In defence of pointless degrees
I saw this week that the Spectator magazine is due to hold a public debate in March with the provocative title: “A Liberal Arts Education is a Waste of Time and Money.” Featuring contributions on both sides of the argument from such luminaries as Katie Hopkins, Will Self and Harry Cole, the event’s aim is to ponder whether at a time when a degree is expensive and no longer a guarantee of employment, it might be more sensible for would-be humanities students to undertake vocational study instead.
Thankfully, the organisers have clearly opted for a discussion that leans more towards entertaining knockabout than academic rigour. Contributions to this well-trodden, polarised and probably unresolvable dispute can be rather wearisome: remember when Sir James Dyson claimed that Britain’s slide towards “third world” status is attributable to its young choosing to study “French lesbian poetry”? It prompted some amusing retorts that the fearless elder statesman of the vacuum cleaner industry was “clueless and well as bagless”, in addition to provoking an unexpected intervention from Education Secretary Michael Gove in support of the lefty liberal arts viewpoint.

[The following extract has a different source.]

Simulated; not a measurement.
{"material": "amorphous Ge₁₃S₆₁Se₂₆", "family": "infrared chalcogenide glasses", "design": {"base": "S", "second": "Ge", "second_percent": 13, "third": "Se", "third_percent": 26, "fourth": null, "fourth_percent": 0}, "nominal_atomic_percent": {"Ge": 13.0, "S": 61.0, "Se": 26.0}, "method": "One cell of this glass, which learned potentials quenched from the melt and DFT then relaxed. One cell's values scatter about the glass's. The melts were cooled under a load, which was chosen to bring six trial glasses near their measured densities. So fast a quench leaves more disorder than a real glass has, and the composition may really crystallise or unmix. VASP then calculated the cells in r²SCAN+rVV10 at one k-point, without spin. A cell counts as relaxed if no force is over 0.15 eV/Å. A learned potential proposes how the ions follow a strain or a field, and directions in which it slides are pinned. That can leave one cell's modulus a fifth too high. The moduli are Voigt's averages, an upper bound. Neighbours are counted within 0.4 Å of the sum of their covalent radii but not across four-membered rings, and their means are over the atoms. The mean bond length averages each kind of bond's median. The formation energy is from the elements' crystals and molecules, whose runs had their own cutoff and k-meshes, with no correction. The electrons' responses are plain r²SCAN's. The spectrum is of independent electrons on a finer mesh, with the empty bands raised by HSE06's shift. Tauc's line is fitted where α is 100,000 to 400,000 per cm. The index is at 1550 nm, from that spectrum alone. The index leaves out the defects' absorption, below the Tauc gap or under 0.25 eV in r²SCAN. A nearly gapless cell's index can be a fifth from the others'.", "check_against_measurements": {"summary": "Against measurements on chalcogenide films and glasses, this method's mean error, and its root-mean-square error in a change, were: density 3% low and 4% (32 cases, and 1 with no value); Young's modulus 14% low and 20% (32 cases); index 7% high and 11% (18 cases); dielectric constant κ 4% high and 24% (8 cases, and 2 with no value); Tauc gap 22% low and 29% (27 cases). Over amorphous materials of all sorts, they were 1% high and 2% for 50 bond lengths, and 1% high and 13% for 53 coordination numbers. Between like materials the Tauc gap did no better than predicting no change. There were too few cases to judge dielectric constant κ. No formation energy or thermal conductivity was compared.", "properties": {"density": {"bar": "met", "least_change_taken_as_resolved": "10%"}, "Young's modulus": {"bar": "missed, with an error in a change of 20%, against a bar of 13% and 44% for predicting no change", "least_change_taken_as_resolved": "22%"}, "refractive index": {"bar": "missed, with an error in a change of 11%, against a bar of 3.5% and 22% for predicting no change", "least_change_taken_as_resolved": "13%"}, "mean bond length": {"bar": "missed, with an error in a change of 2.7% among films, against a bar of 2% and 22% for predicting no change", "least_change_taken_as_resolved": "4%"}, "mean coordination number": {"bar": "missed, with an error in a change of 13% (15% among films), against a bar of 10% and 69% for predicting no change", "least_change_taken_as_resolved": "17%"}}, "failed": {"Tauc gap, between like materials": "an error in a change of 29%, against a bar of 9% and 24% for predicting no change"}}, "atoms_in_the_cell": {"Ge": 13, "S": 61, "Se": 26}, "density_g_per_cm3": 2.879, "youngs_modulus_gpa": 10.082, "mean_coordination": 2.26, "mean_bond_length_angstrom": 2.212, "formation_energy_ev_per_atom": -0.043, "bulk_modulus_gpa": 8.485, "shear_modulus_gpa": 3.872, "failures": [], "structure_from_the_learned_potential": {"cubic_cell_side_angstrom": 14.071, "positions_angstrom": {"Ge": [[8.394, 12.759, 4.13], [11.026, 2.952, 3.863], [6.883, 3.483, 12.75], [8.655, 4.218, 1.556], [9.744, 4.918, 12.473], [4.168, 9.584, 4.826], [1.892, 12.017, 11.478], [1.366, 0.669, 5.069], [4.322, 13.051, 12.844], [9.554, 12.904, 0.667], [12.844, 1.141, 6.286], [4.036, 6.725, 4.12], [3.191, 5.109, 1.382]], "S": [[13.454, 4.137, 2.021], [5.13, 8.083, 11.054], [12.526, 13.768, 13.541], [4.944, 8.476, 3.062], [0.818, 8.535, 0.524], [0.669, 10.202, 1.622], [5.886, 3.718, 8.799], [3.725, 0.838, 7.342], [2.589, 3.141, 0.407], [8.658, 14.059, 2.332], [12.633, 4.557, 3.866], [12.982, 11.223, 7.59], [7.287, 2.656, 0.713], [2.15, 5.898, 3.184], [11.593, 1.571, 2.197], [8.352, 5.309, 7.012], [13.582, 2.087, 2.14], [2.329, 10.862, 4.611], [9.511, 0.311, 13.04], [2.687, 13.467, 6.346], [3.673, 7.762, 6.06], [2.228, 11.844, 9.266], [12.377, 0.46, 8.366], [0.007, 9.261, 10.63], [4.424, 5.061, 9.112], [11.791, 12.428, 0.868], [4.584, 2.005, 5.861], [6.149, 13.23, 11.515], [13.698, 5.956, 8.779], [5.364, 13.467, 9.632], [10.096, 7.004, 2.69], [11.13, 13.575, 12.051], [13.288, 4.782, 12.492], [10.517, 4.148, 0.348], [3.399, 11.023, 12.775], [6.184, 9.656, 11.744], [7.465, 10.384, 10.224], [7.613, 7.096, 6.286], [9.693, 11.942, 8.058], [5.372, 5.197, 1.895], [2.969, 6.433, 13.642], [11.353, 7.217, 1.078], [0.565, 2.473, 6.113], [6.34, 5.65, 12.874], [3.263, 3.589, 12.582], [1.49, 8.011, 11.115], [6.809, 11.227, 3.686], [2.11, 13.64, 2.042], [6.814, 3.957, 6.927], [8.637, 3.286, 11.398], [2.487, 1.233, 3.197], [2.911, 8.274, 0.372], [13.308, 2.821, 12.105], [13.697, 9.38, 7.179], [13.508, 13.653, 4.803], [10.872, 2.067, 5.902], [8.901, 3.482, 3.657], [11.081, 7.132, 6.958], [3.787, 12.502, 2.145], [9.972, 9.851, 13.227], [9.385, 10.708, 6.48]], "Se": [[11.548, 9.371, 0.636], [11.641, 5.728, 11.316], [6.55, 7.885, 8.009], [8.414, 8.674, 9.308], [12.417, 8.31, 5.671], [1.402, 6.115, 7.488], [4.962, 2.28, 12.005], [7.665, 0.228, 5.757], [8.225, 6.736, 12.405], [8.091, 6.543, 1.928], [3.326, 8.402, 9.767], [8.375, 10.868, 0.294], [0.758, 9.58, 3.793], [5.651, 0.697, 4.514], [12.103, 5.231, 7.438], [5.272, 13.561, 0.878], [2.695, 4.203, 7.864], [0.228, 0.633, 9.467], [0.37, 2.838, 10.09], [2.361, 0.172, 12.156], [5.445, 4.835, 4.085], [4.41, 11.528, 9.114], [5.817, 11.034, 5.697], [10.409, 11.694, 4.764], [11.399, 11.05, 9.166], [13.857, 11.054, 11.974]]}}, "structure_relaxed_by_dft": {"cubic_cell_side_angstrom": 14.189, "positions_angstrom": {"Ge": [[8.655, 12.916, 4.283], [11.277, 2.829, 3.591], [6.326, 3.209, 12.903], [8.683, 3.839, 1.153], [9.351, 3.685, 11.966], [4.204, 10.111, 5.281], [1.882, 11.687, 11.566], [1.642, 0.868, 5.32], [4.069, 13.079, 13.02], [9.623, 12.332, 0.824], [13.135, 1.404, 6.318], [4.077, 7.325, 4.257], [2.725, 5.681, 1.769]], "S": [[13.264, 4.102, 1.452], [5.897, 8.462, 11.613], [11.684, 13.87, 13.001], [4.193, 9.314, 3.206], [13.941, 9.232, 1.807], [0.241, 10.747, 2.987], [6.559, 4.066, 7.954], [4.222, 1.679, 7.124], [2.584, 3.564, 0.964], [9.022, 13.893, 2.314], [12.832, 4.45, 3.434], [13.195, 11.44, 8.075], [6.725, 2.775, 0.88], [2.192, 6.125, 3.89], [11.922, 1.291, 2.068], [8.805, 5.928, 6.297], [13.744, 2.127, 1.531], [2.315, 11.267, 5.729], [8.579, 13.316, 13.272], [3.239, 14.161, 6.647], [4.256, 8.11, 6.337], [2.248, 11.535, 9.339], [12.548, 0.759, 8.375], [0.69, 8.56, 11.078], [5.25, 5.349, 8.776], [11.8, 12.308, 0.168], [5.01, 2.432, 5.31], [5.688, 13.756, 11.565], [0.465, 5.861, 9.242], [4.825, 13.76, 9.713], [10.627, 6.58, 1.514], [10.101, 13.258, 11.875], [12.721, 4.32, 11.493], [10.29, 3.194, 13.935], [3.579, 10.915, 12.788], [6.634, 10.309, 11.968], [7.732, 10.908, 10.306], [8.117, 7.848, 6.455], [9.957, 12.514, 8.413], [4.782, 6.497, 1.362], [1.199, 6.673, 0.433], [11.534, 6.639, 13.9], [0.772, 2.706, 6.272], [6.437, 5.448, 12.691], [2.992, 4.132, 13.183], [2.417, 7.792, 11.755], [7.071, 11.351, 3.968], [1.899, 14.072, 2.108], [7.175, 4.719, 6.061], [7.739, 2.206, 11.513], [2.634, 1.338, 3.344], [1.461, 8.666, 0.678], [13.983, 2.799, 11.873], [13.66, 9.48, 8.122], [13.941, 13.899, 5.076], [11.174, 2.306, 5.77], [9.114, 3.272, 3.285], [11.587, 6.814, 8.067], [3.31, 12.591, 2.083], [9.397, 9.354, 13.437], [9.654, 11.171, 6.953]], "Se": [[11.499, 8.811, 13.302], [11.001, 3.575, 10.289], [7.37, 7.951, 8.541], [8.97, 9.176, 9.794], [12.255, 8.402, 6.73], [1.989, 6.772, 7.91], [4.141, 2.441, 12.378], [7.887, 0.478, 5.652], [8.288, 5.751, 11.503], [8.487, 6.214, 1.056], [4.09, 8.251, 10.29], [9.034, 10.092, 1.333], [0.747, 9.91, 5.05], [5.913, 0.767, 4.302], [13.066, 5.177, 7.879], [5.017, 13.469, 0.967], [3.368, 4.918, 7.522], [0.314, 0.396, 9.314], [0.99, 2.518, 9.998], [1.915, 13.905, 12.433], [5.73, 5.93, 3.294], [4.44, 11.623, 9.223], [6.075, 11.398, 5.991], [10.669, 12.016, 5.138], [11.662, 11.709, 9.666], [14.136, 10.477, 12.077]]}}, "run_times": ["melt and quench on a learned NEP in LAMMPS, and an anneal on PET-MAD-S 1.6, 6 runs (100 atoms): 959 to 1,061 s each on 4 vCPUs (AMD EPYC).", "r²SCAN+rVV10 relaxation in VASP, 6 runs (100 atoms): 614 to 1,530 s each on 16 vCPUs (AMD EPYC, Intel Xeon).", "r²SCAN response to a field in VASP, 4 runs (100 atoms): 1,880 to 3,095 s each on 16 vCPUs (AMD EPYC).", "r²SCAN+rVV10 force constants in VASP, 4 runs (100 atoms): 489 to 1,045 s each on 16 vCPUs (AMD EPYC, Intel Xeon).", "r²SCAN+rVV10 elastic constants in VASP, 6 runs (100 atoms): 709 to 1,262 s each on 16 vCPUs (AMD EPYC, Intel Xeon).", "HSE06 levels in VASP, 4 runs (100 atoms): 151 to 229 s each on 16 vCPUs (AMD EPYC, Intel Xeon).", "r²SCAN optical spectrum in VASP, 4 runs (100 atoms): 396 to 892 s each on 16 vCPUs (AMD EPYC, Intel Xeon)."]}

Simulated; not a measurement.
{"formula": "ZrCo4Zn", "space_group": "F-43m", "property": "magnetocrystalline anisotropy and orbital moments", "method": {"name": "r²SCAN with spin–orbit coupling, by second variation with a local stand-in for r²SCAN's exchange–correlation kernel in the spins' response", "program": "dft", "known_error": "We haven't tested its orbital moments against measurements."}, "notes": ["Orbital moments are means over a site's atoms, within atomic spheres, in second variation, and positive where parallel to the atom's spin.", "The finest k-mesh has 512 points, with 55 empty bands and a smearing of 0.1 eV.", "The remaining notes are on the crystal's structure and ground state.", "r²SCAN puts the magnetic metals Cr, Fe and Co too low in energy beside many of their compounds, so one that has been made can seem unstable, most of all where that element is among its competing phases.", "r²SCAN can give a metal moments that are too large, or that the real one lacks, and can choose the wrong order."], "values": {"anisotropy_constant_MJ_per_m3": null, "spin_magnetisation_T": 0.83, "orbital_moments_μB": {"spins along a": {"Zr": -0.015, "Co": 0.078}}}, "structure": {"cell": {"a": 6.778}, "sites": [["Zr", "4a", 0, 0, 0], ["Co", "16e", 0.6252, 0.6252, 0.6252], ["Zn", "4c", 0.25, 0.25, 0.25]], "relaxed_in": "r²SCAN", "starting_structure": "a calculated one, made by putting other elements into a structure from the Materials Project or the Crystallography Open Database and relaxing it with the learned potential PET-OMat"}, "ground_state": {"method": "r²SCAN", "program": "dft", "energy_above_hull_meV_per_atom": 14, "magnetic_order": "ferromagnetic"}, "notes_on_the_results": {"notes": ["Spin–orbit coupling is added to the collinear state by second variation. In r²SCAN the spin moments within atomic spheres are Zr −0.40, Co 1.68, Zn −0.04 μB.", "The crystal and its order are cubic, so to second order in the coupling no direction is favoured. The fourth-order constant that is left isn't calculated. In a metal it is usually some hundredths of a MJ/m³, but can be much more where an atom has a large orbital moment."]}, "run_times": {"this_property": ["r²SCAN single point with force-theorem magnetic anisotropy (6 atoms, 8×8×8 k-mesh, spin-polarised): 42 s on 4 vCPUs (AMD EPYC)."]}}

Last July, an Oxford University Study looking at the impact of humanities on the UK economy showed that at the peak of the last economic boom, about 20% of humanities graduates were working in growth-driving sectors such as financial services and management. Professor Shearer West, head of humanities at the dreaming spires told the Financial Times that her report demonstrated arts graduates had proven “highly responsive to national economic needs” and employers were “desperate” for candidates with succinct communication skills and a capacity for critical analysis.
Maybe co-founder and one-time CEO of PayPal Peter Thiel (Philosophy), IMF Managing Director Christine Lagarde (English and Law) and London Mayor Boris Johnson (Classics) also benefitted from educations that encouraged creative impulses, lateral thinking and the self-driven accumulation of knowledge as a good in itself. And outside the worlds of business, finance and politics, what about the UK’s “world class” – quote attributed to Chancellor George Osborne (Modern History) – creative industries? The Department of Culture, Media and Sport reported in January 2014 that jobs in these sectors grew by 8.6% in 2011-12, vastly outstripping the UK economy as a whole.
Ultimately, the obvious and unexciting reality of this debate is that neither side is right; every well-balanced economy needs universities to a teach varied mixture of knowledge and skills if it is to recruit engineers, finance chiefs, vacuum cleaner designers and poets in the right quantities.